Tuesday, November 5, 2013

Let's play tic-tac-toe in Autodesk Inventor via Vault

How can we make any training less painfull and more clear for end user? Of cource, by just turning it in game! Sometimes customer needs to take a continious practice in working with PDM system.

I've made some kind of game you'd like: a tic-tac-toe in Autodesk Inventor.
Gameboard and control panel
While playing you can use this assembly to enhance bunch of collaboration and data management skills:
  • check in/check out
  • revisions
  • reviewing
  • life cycles
  • etc.
There's video that demonstrates possibilities of Autodesk Vault in engineering collaboration and assembly modification on a fly within Autodesk Inventor.

The assembly archive is stored in Google Drive in tic-tac-toe.zip.

Wednesday, October 9, 2013

Autodesk Vault DYK: storing enterprise instructions

Meet the first of the Autodesk Vault "Did You Know?"!

Maybe, you'll find some fresh ideas about implementing and improving of PDM/PLM for your customers (if you're System Integrator) either within your Enterprise (while you're System Administrator). So let's start right now!

AVDYK0001: "You could develope and store enterprise instructions for your stuff in special Vault folder".
Here's example algorythm to do this thing:
  1. Create library folder that could be called like "PDM instructions".
  2. Publish your enterprise standards into folder in common format: Word, Excel, Visio, PDF etc.
  3. Create Category definition "Instruction".
  4. Assign Revision scheme to this Category.
  5. Assign Lifecycle to category.
  6. Mark all instructions with "Instructions" Category.
  7. Assign revision "A" to all instructions files.
  8. Manage security for files or whole folder to protect them from uncoordinated editing.
  9. If it's needed, you could create new revisions of standards and/or develope them jointly.
  10. The instructions could be accessed both from Vault Explorer and from web browser.

Thursday, February 7, 2013

Suggestion of "PDM at PLM" model: "conveyor at assembly line"

The understanding of collaborative design process could be represented using assembly line model. In this model PDM as it is, could be represented as conveyer belt. PDM tools - as automated robots. CAD software - as instruments at worker’s hands. Workstation computer - as workbench.
PDM as conveyer at assembly line (AP Photo/Ford Archives)
The conveyor belt is moving from past into the future, and from the start of the project, through the desing process straight to the project closing. It carries “details” (documents, models, drawings), and allows to employees (end users, engineers, project managers, Quality Department) join the process in right time.
Workers are building models, using boxes of parts (components libraries, standard solutions library), that they really need at current stage of project. This conveyor could be branched, for parallel work.

The abstraction of check in (check out) operations with this model becames more comprehensible -- it’s operation of taking (returning) working part by employee from (back to the) belt into (out from) workplace to provide certain operations.

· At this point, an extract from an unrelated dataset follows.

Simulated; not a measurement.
{"formula": "Y2Sc3Pt4", "space_group": "P2_1/c", "property": "relaxed structure and formation energy", "method": {"name": "r²SCAN", "program": "our DFT code", "known_error": "On alloys and other crystals with few anions or none in our tests, it missed measured formation enthalpies by 0.05 eV per atom and volumes by 1.5% on average. Its competing phases and elements may have used any of our builds. Put on one zero, their energies agreed within 0.13 meV per atom in nine of ten, but about one magnetic run in fifty ended in another state."}, "notes": ["A learned potential took the relaxation's first steps, and DFT finished it. No distortion of lower symmetry was looked for, except any that an order of spins or orbitals brings, so the crystal may be unstable against one.", "The values with spin–orbit coupling rest on a further run, with no atom moved. All the others leave it out. In our tests on six compounds, our DFT code and VASP differed by 0.01 eV per atom on average in the coupling's effect on the formation energy.", "The hull is built from a list of measured and predicted phases of these elements, in the same method. Most of those were relaxed by a learned potential and then loosely by DFT, which in a few left the potential's cell as it was.", "In our tests the cohesive energies of 22 transition metals missed by 0.4 eV per atom on average, and a compound carries its elements' errors in proportion.", "The states at the Fermi level are averaged over about 0.1 eV.", "A label such as Sc1 counts that element's sites, in the structure's order.", "The formation energy is relative to hcp Y (ferromagnetic in r²SCAN, unlike the real metal; the moments lower that metal by about 40 meV per Y atom), hcp Sc (ferromagnetic in r²SCAN, unlike the real metal; the moments lower that metal by about 40 meV per Sc atom) and fcc Pt.", "Our list of phases has no other structure of this formula, so none was compared."], "structure": {"cell": {"a": 7.252, "b": 7.311, "c": 7.472, "beta": 110.54}, "sites": [["Y", "4e", 0.3084, 0.1753, 0.431], ["Sc", "2a", 0, 0, 0], ["Sc", "4e", 0.2514, 0.6624, 0.2526], ["Pt", "4e", -0.0005, 0.6382, 0.8704], ["Pt", "4e", 0.4139, 0.5443, 0.6453]], "relaxed_in": "r²SCAN", "before_relaxation": {"source": "a calculated one from the Alexandria database", "space_group": "P2_1/c", "cell": {"a": 7.295, "b": 7.35, "c": 7.486, "beta": 110.48}, "sites": [["Y", "4e", 0.3083, 0.1744, 0.4315], ["Sc", "2a", 0, 0, 0], ["Sc", "4e", 0.2512, 0.6619, 0.2529], ["Pt", "4e", 0.0001, 0.6381, 0.8696], ["Pt", "4e", 0.4134, 0.5444, 0.6455]]}}, "values": {"formation_energy_eV_per_atom": -1.263, "energy_above_hull_meV_per_atom": 0, "cohesive_energy_eV_per_atom": 6.05, "band_gap_eV": 0.0, "states_at_fermi_level_per_eV_per_atom": 0.67, "unenhanced_sommerfeld_coefficient_mJ_per_K2_per_mol_of_atoms": 1.58, "density_g_per_cm3": 9.78, "volume_Å3_per_atom": 20.61, "magnetic_order": "none", "formation_energy_with_spin_orbit_eV_per_atom": -1.249, "band_gap_with_spin_orbit_eV": 0.0, "states_at_fermi_level_with_spin_orbit_per_eV_per_atom": 0.6, "dimensions_of_bonding": 3, "is_polar": false, "nearest_neighbours_Å": {"Sc–Pt": 2.7, "Y–Pt": 2.9}, "neighbours": {"Y": "7 Pt at 2.90 to 3.24 Å, 4 Sc at 3.42 to 3.57 Å and 1 Y at 3.65 Å", "Sc1": "6 Pt (2 at 2.82, 2 at 2.83 and 2 at 2.95 Å), 4 Sc (2 at 3.24 and 2 at 3.25 Å) and 4 Y (2 at 3.42 and 2 at 3.46 Å)", "Sc2": "6 Pt at 2.70 to 2.88 Å, 2 Sc at 3.24 and 3.25 Å and 2 Y at 3.45 and 3.57 Å", "Pt1": "5 Sc at 2.71 to 2.95 Å, 1 Pt at 2.80 Å and 3 Y (1 at 2.90, 1 at 3.10 and 1 at 3.12 Å)", "Pt2": "4 Sc at 2.70 to 2.88 Å, 1 Pt at 2.93 Å and 4 Y at 2.98 to 3.24 Å"}, "lowest_mixture_of_other_formulas": [{"formula": "YScPt2", "space_group": "Cmcm", "share_of_atoms": 0.444, "formation_energy_eV_per_atom": -1.342, "structure_is_from": "our own calculations"}, {"formula": "Sc2Pt", "space_group": "Pnma", "share_of_atoms": 0.333, "formation_energy_eV_per_atom": -1.047, "structure_is_from": "the Materials Project"}, {"formula": "YPt", "space_group": "Pnma", "share_of_atoms": 0.222, "formation_energy_eV_per_atom": -1.351, "structure_is_from": "the Materials Project"}], "energy_above_that_mixture_meV_per_atom": -17}, "notes_on_the_results": {"notes": ["The relaxed crystal is itself among the listed phases, one from Alexandria.", "No lower state came from starting with parallel or opposed spins."]}, "run_times": {"relaxation_and_ground_state": ["The learned potential PET-MAD, first guess at the structure, which DFT may not use (18 atoms): 13 s on 4 vCPUs (AMD EPYC).", "Our DFT code, r²SCAN single point (18 atoms, 36 k-points, spin-polarised): 36 s on 4 vCPUs (AMD EPYC).", "Our DFT code, r²SCAN single point, 12 runs: from 8 s (18 atoms, 90 k-points, light settings) to 39 s (36 atoms, 60 k-points, spin-polarised, light settings) on 16 vCPUs, summing to 4.1 min.", "Our DFT code, r²SCAN relaxation (18 atoms, 5×5×5 k-mesh, 7 steps): 33 s on 16 vCPUs (AMD EPYC).", "Our DFT code, r²SCAN single point with band energies (18 atoms, 150 k-points, bands at 199 k-points): 31 s on 16 vCPUs (AMD EPYC).", "Our DFT code, r²SCAN single point with density of states (18 atoms, 48 k-points, 384-point k-mesh for the density of states): 22 s on 16 vCPUs (AMD EPYC).", "Our DFT code, r²SCAN+SOC single point with density of states (18 atoms, 48 k-points, 384-point k-mesh for the density of states): 81 s on 16 vCPUs (AMD EPYC).", "Together these used 1.9 vCPU-hours."]}}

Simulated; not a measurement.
{"material": "AuIn₂ with Cu on 3 of 7 Au sites and Zn on 7 of 14 In sites", "family": "alloyed compounds of solder joints and wire bonds", "design": {"compound": "AuIn2", "pad_additive": "Cu", "pad_percent": 40, "solder_additive": "Zn", "solder_percent": 50}, "formula": "Au4Cu3In7Zn7", "started_from": "a measured structure of the plain compound (Wyckoff, Crystal Structures, volume 1, 1963; Crystallography Open Database 9009001)", "space_group_of_that_start": "Fm-3m", "method": "r²SCAN, at 0 K, with the cell and atoms relaxed and without spin–orbit coupling", "check_against_measurements": {"summary": "For plain compounds the change of volume passed its check against diffraction, where differences between two missed by 1.6 percentage points (root mean square, 106 crystals), or 2.1 for those of Fe and Co (19). So did an additive's effect on it in alloys without Fe or Co, missing by 0.8 in 10 series. The heat was compared with calorimetry on 52 crystals, and on 11 additions, whose effects it missed by 3.7 kJ for each mole of atoms, against a bar of 2.5, and the energy above rivals is unchecked.", "properties": {"change of volume": {"bar": "missed, with an error in an additive's effect of 1.01 percentage points in alloys with Fe or Co, the only ones that missed, against a bar of 1 and 1.7 for predicting no change", "least_change_taken_as_resolved": "2.2 percentage points"}, "heat of reaction": {"bar": "missed, with an error in a change of 11 kJ for each mole of atoms, against a bar of 8 and 27 for predicting no change", "least_change_taken_as_resolved": "11.1 kJ/mol of atoms"}}}, "warnings": "The compound is in the lowest of the ordered structures that were tried, which isn't always the one that is known, and it may form only when hot or under pressure. Most measured compounds of Cu, Ni, Fe and Co give out more heat than is calculated, so a positive heat needn't mean that one doesn't form. The rivals are the elements and a list of binary compounds, calculated in the same way, with no solid solutions or ternary compounds. Phonons aren't tested.", "volume_change_on_forming_from_the_solid_elements_percent": 5.52, "heat_of_formation_kJ_per_mole_of_atoms": -11.68, "energy_above_its_rivals_kJ_per_mole_of_atoms": 9.48, "rivals_lowest_mixture_by_shares_of_the_atoms": {"Zn": 0.033, "AuIn2": 0.5, "AuZn3": 0.095, "Cu5Zn8": 0.371}, "largest_move_of_an_atom_on_relaxing_angstrom": 0.25, "largest_strain_of_the_cells_shape_percent": 1.6, "passes_the_test_of_stability": false, "test_of_stability": "On relaxing, no atom moves by over 0.6 Å and the cell's shape strains by at most 12%. The crystal also lies at most 5 kJ for each mole of atoms above its rivals, or, if the compound without additives already lies above its own rivals, at most 5 kJ more than that.", "volume_cubic_angstrom_per_atom": 19.567, "density_g_per_cm3": 9.052, "structure_before_relaxing": {"cell_angstrom": [[7.5785, 0.0, 0.0], [-1.2631, 7.4725, 0.0], [-1.2631, -1.4945, 7.3215]], "symbols": ["Au", "In", "In", "Cu", "In", "In", "Au", "Zn", "Zn", "Cu", "In", "Zn", "Au", "In", "Zn", "Cu", "In", "Zn", "Au", "Zn", "Zn"], "fractional_positions": [[0.0, 0.0, 0.0], [0.10714, 0.96429, 0.67857], [0.32143, 0.89286, 0.03571], [0.42857, 0.85714, 0.71429], [0.53571, 0.82143, 0.39286], [0.75, 0.75, 0.75], [0.14286, 0.28571, 0.57143], [0.25, 0.25, 0.25], [0.46429, 0.17857, 0.60714], [0.28571, 0.57143, 0.14286], [0.39286, 0.53571, 0.82143], [0.60714, 0.46429, 0.17857], [0.71429, 0.42857, 0.85714], [0.82143, 0.39286, 0.53571], [0.03571, 0.32143, 0.89286], [0.85714, 0.71429, 0.42857], [0.96429, 0.67857, 0.10714], [0.17857, 0.60714, 0.46429], [0.57143, 0.14286, 0.28571], [0.67857, 0.10714, 0.96429], [0.89286, 0.03571, 0.32143]]}, "structure_after_relaxing": {"cell_angstrom": [[7.5157, 0.0516, 0.0994], [-1.2035, 7.4767, 0.0013], [-1.1686, -1.4888, 7.2854]], "symbols": ["Au", "In", "In", "Cu", "In", "In", "Au", "Zn", "Zn", "Cu", "In", "Zn", "Au", "In", "Zn", "Cu", "In", "Zn", "Au", "Zn", "Zn"], "fractional_positions": [[-0.012, 0.02551, 0.01489], [0.10744, 0.95583, 0.66228], [0.31805, 0.89599, 0.03251], [0.42229, 0.8515, 0.70979], [0.52955, 0.81146, 0.39008], [0.74571, 0.75618, 0.75573], [0.15832, 0.28045, 0.54787], [0.25376, 0.27186, 0.22943], [0.47607, 0.16223, 0.62023], [0.28745, 0.57029, 0.14358], [0.38841, 0.52944, 0.82167], [0.6, 0.47331, 0.18825], [0.72172, 0.40836, 0.86724], [0.83224, 0.39968, 0.52858], [0.05573, 0.33234, 0.90535], [0.8546, 0.71543, 0.43053], [0.96737, 0.67468, 0.12408], [0.18559, 0.61004, 0.45812], [0.56857, 0.15387, 0.28666], [0.65377, 0.0943, 0.95215], [0.88541, 0.02727, 0.33097]]}, "additives_sites": "One ordered arrangement, the lowest that the learned potential PET-MAD found on relaxing candidates. It also gave the starting volume.", "run_times": ["search of arrangements with the learned potential PET-MAD (21 atoms): 118 s on 16 vCPUs (Intel Xeon).", "r²SCAN relaxation of the cell (21 atoms): 642 s on 16 vCPUs (AMD EPYC).", "r²SCAN relaxation of the cell (21 atoms): 772 s on 60 vCPUs (AMD EPYC).", "r²SCAN bands in the DFT code (21 atoms): 62 s on 60 vCPUs (AMD EPYC)."]}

Why is assembly line model useful?

The common submission of PDM solutions and PDM systems of end-users, customers and some of implementors grotesquely represented hereinafter. There is PDM, to which everybody are connected. There is necessity of employees to do their work. But how, why, what for -- there is no common answer and often even there’s no this questions.

Common submission of PDM and PDM
The conveyor model solves this problem: everybody can see what’s he doing as a part of work process within the project and company. It’s easier for integrators to build actual PDM model , using customer’s business process models.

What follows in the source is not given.